#9898[Solved][Bug] DeepSeek-V3.1 thinking/no_thinking
Issue Details
Checklist
- 1. I have searched related issues but cannot get the expected help.
- 2. The bug has not been fixed in the latest version.
- 3. Please note that if the bug-related issue you submitted lacks corresponding environment info and a minimal reproducible demo, it will be challenging for us to reproduce and resolve the issue, reducing the likelihood of receiving feedback.
- 4. If the issue you raised is not a bug but a question, please raise a discussion at https://github.com/sgl-project/sglang/discussions/new/choose Otherwise, it will be closed.
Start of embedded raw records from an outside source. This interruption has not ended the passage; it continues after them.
Simulation summary

trigonal cupric telluride (P3m1, No. 156) by r2SCAN+D4 -> formation energy 0.0 eV/atom; vs observed: CuTe (Pmmn): formation enthalpy = -23.6 kJ/mol (powder, 298 K, emf)
K2Ti4O9 (P-3c1) by r2SCAN+rVV10 -> formation energy -3.1 eV/atom
orthorhombic K₁₂Ir₄O₁₇ (Pmm2, No. 25) by DFT-r2SCAN -> formation energy -1.4 eV/atom
NaH (Fm-3m) by r2SCAN+rVV10 -> formation energy -0.3 eV/atom; vs observed: formation enthalpy = -13.6 kcal/mol, or -0.295 eV/atom (298 K)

First-principles data

Calculations on ordered CaTe0.25S0.75 in R3m with MPB, on r2SCAN+rVV10 with the gap of HSE06 yield a minimum pitch between two waveguides at 633 nm of 1073 nm.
Ni2MgLa2(211) surface (P4/mbm, No. 127), NM calculation
functional: r²SCAN
E_surf: 0.93 J/m²

ordered Ba0.5Sr0.5SiO3 (P21, No. 4)
functional: r²SCAN
density ρ: 4.13 g/cm3
energy relative to competing phases: 36 meV per atom
atomisation energy per atom: 6.24 eV per atom

beta-strontium hafnium sulfide
functional: r2SCAN+rVV10
density ρ: 5.23 g/cm3
energy relative to competing phases: 12 meV per atom
atomisation energy per atom: 5.68 eV per atom

LuSI(0001) surface (R-3m, No. 166)
functional: r2SCAN+rVV10
E_surf: 0.10 J/m²

Al6TbLa2 (P6/mmm, No. 191)
functional: BEEF-vdW
density ρ: 4.75 g/cm3
Fermi-level density of states: 0.42 per eV per atom

C14 Laves phase Ag2K(10-10) surface
functional: r²SCAN
workfunction: 2.32 eV

Zr3Ce (Pm-3m, No. 221)
functional: PBE
V/N: 24.4 Å3/atom

CaNi4Ga2 (P42/mnm), interstitial H
functional: r²SCAN
H–host binding energy for a single guest atom: 0.32 eV
partial atomic volume of a single added H atom: 1.8 Å³
change in total magnetization of the cell upon insertion of one H atom: 0.00 Bohr magnetons

HF + O=C(O)C(F)Cl (170 °C, 5000 Pa)
functional: B3LYP-D3(BJ) saddle energies with OrbMol vibrations in Eyring rates
remark: the pressure is the additive's, beside 1,000 Pa of HF
additive-assisted fraction of nitride ER: 0.99
log₁₀ of the nitride selectivity S_nitride: 6.33

InP (dopant: Cd, dopant density: 1.2×10¹⁵/cm³, applied strain: +0.52%)
functional: effective-mass theory with HSE06 parameters and dopant level
remark: the next with an even envelope
energy separation to the next level: 25.2 meV

Cs3S5 (P1, No. 1)
functional: r2SCAN+rVV10
formation enthalpy: -0.94 eV per atom

Au2Hg2Pb (I4/mmm)
functional: r²SCAN
formation enthalpy: 0.03 eV per atom

GeO2 doped to 10^15 cm⁻³ with gallium, grown at 900 °C in 10^0 bar of hydrogen with the anion chemical potential a fraction 1 of the way from the anion-poor to the anion-rich limit, and subsequently annealed at 900 °C
functional: VASP (PBEsol with hybrid band edges)
remark: hydrogen from H2 or its compound with the anion, whichever gives it the lower chemical potential
acceptor level above the valence band maximum: 0.178 eV

YGeCl5 (C2/m, No. 12)
functional: r2SCAN+D4
total magnetic moment per atom: 0.00 μB/atom

Zn2CaAs2 (P-3m1, No. 164)
functional: r2SCAN+rVV10
formation enthalpy: -0.80 eV per atom

melilite-type MgCa2Ge2O7
functional: r²SCAN
V/N: 13.7 Å3/atom

Ge in Si(001) (strain +1%, Δμ_I = −0.6 eV)
functional: r²SCAN
surface energy per unit area: 0.934 J/m²
clearing chemical potential: -1.14 eV
average surface stress τ_avg: -0.470 N/m
separation from the nearest phase boundary: 0.42 eV
ΔE_seg: -0.0255 eV

GaP doped to 10^19.45 cm⁻³ with zinc, grown at 845 °C in 10^0 bar of hydrogen with the anion chemical potential a fraction 0.75 of the way from the anion-poor to the anion-rich limit, and subsequently annealed at 550 °C
functional: our DFT code (r2SCAN)
log10 p (cm^-3): 19.45
acceptor level above the valence band maximum: 0.0431 eV
supersaturation in energy terms: -0.171 eV

MgICl (P-3m1, No. 164)
functional: r2SCAN+rVV10
total magnetic moment per atom: 0.00 μB/atom

Fe Σ3(111) with Sn and Ti
functional: VASP (PBEsol)
solute segregation energy: -0.924 eV per solute
grain boundary expansion: 1.39 Å

Rb2Si5O11(001) surface (C2, No. 5)
functional: r2SCAN+rVV10
E_surf: 0.42 J/m²

SrAl3 (Cmcm)
functional: r²SCAN
calculated bandgap energy: 0.00 eV

Mo3VS7 (R3, No. 146)
functional: r²SCAN
remark: the magnetic order is undecided
total magnetic moment per atom: 0.00 μB/atom

RhNi3As2(111) surface (P4mm, No. 99)
functional: RPBE
ΔE_H (RPBE): -0.45 eV
CH3 adsorption energy (RPBE): 0.91 eV
energy of adsorption of H minus that of CH3 using the Hammer–Hansen–Nørskov revised PBE (RPBE) functional: -1.36 eV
Computed values

DFT-r2SCAN gives B1 BaO a computed band-gap energy of 2.37 eV. In the lab, it shows a band gap of 3.8 eV (cubic, 300 K).
DFT (LDA) predicts that rhombohedral BiYCd2O6 [#146] has a computed band-gap energy of 1.13 eV.
DFT-HSE06 predicts that tetragonal Ga2IrRu [#123] has a computed band-gap energy of 0.00 eV.
DFT-HSE06 predicts that ferroelectric orthorhombic HfO2 (+2.4% shear deformation between [100] and [010]) has a computed band-gap energy of 6.00 eV. In experiments on HfO2 (phase not stated), the band gap is 6.0 eV (gate dielectric).
DFT-r2SCAN predicts that orthorhombic SnInF5 [#71] (biaxial ε∥ = -1.5%, (001) plane) has a computed band-gap energy of 2.34 eV.
AM05 predicts that rhombohedral Al2GaScN4 [#160] (biaxial ε∥ = +2.25%, (0001) plane) has a computed band-gap energy of 2.59 eV.
mTASK predicts that V4MoAl [P4/mmm] (at 4 GPa) has a computed band-gap energy of 0.00 eV.
B1WC gives GaIn2AlN4 [Cmmm] (on the lattice of ScIn2AlN4) a computed band-gap energy of 1.43 eV.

DFT results

LiAl₂AsS₂ (I4̄m2) by HSE06 hybrid DFT => calculated band gap 2.80 eV
LuIn₃O₆ (P1) by HSE06 hybrid DFT => calculated band gap 3.16 eV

- 5. Please use English, otherwise it will be closed.
Describe the bug
I use two 8-card H20s to deploy model services through sglang. The sglang version is 0.5.1.poste2, and the startup command is : python3 -m sglang.launch_server --model_path /mnt/llm_model/DeepSeek-V3.1 --tp 16 --dist-init-addr 30.238.17.116:20000 --nodes 2 --node_rank 0 --trust-remote-code --host 0.0.0.0 --port 40000 --mem-fraction-static 0.9 --max-running-requests 16 --attention-backend flashinfer --tool-call-parser deepseekv3 --chat-template /sglang/examples/chat_template/tool_chat-template_deepseekv3.jinja --reasoning-parser deepseek-v3 --enable-torch-compile --chunked-prefill-size 16384
But I found that the service cannot effectively switch between thinking and no_thinking modes. Regardless of whether the thinking parameter in my chat template kwargs is True or False, the interface will randomly return the result of thinking or no_thinking
Reproduction
python3 -m sglang.launch_server --model_path /mnt/llm_model/DeepSeek-V3.1 --tp 16 --dist-init-addr 30.238.17.116:20000 --nodes 2 --node_rank 0 --trust-remote-code --host 0.0.0.0 --port 40000 --mem-fraction-static 0.9 --max-running-requests 16 --attention-backend flashinfer --tool-call-parser deepseekv3 --chat-template /sglang/examples/chat_template/tool_chat-template_deepseekv3.jinja --reasoning-parser deepseek-v3 --enable-torch-compile --chunked-prefill-size 16384
Environment
sglang-0.5.1.post2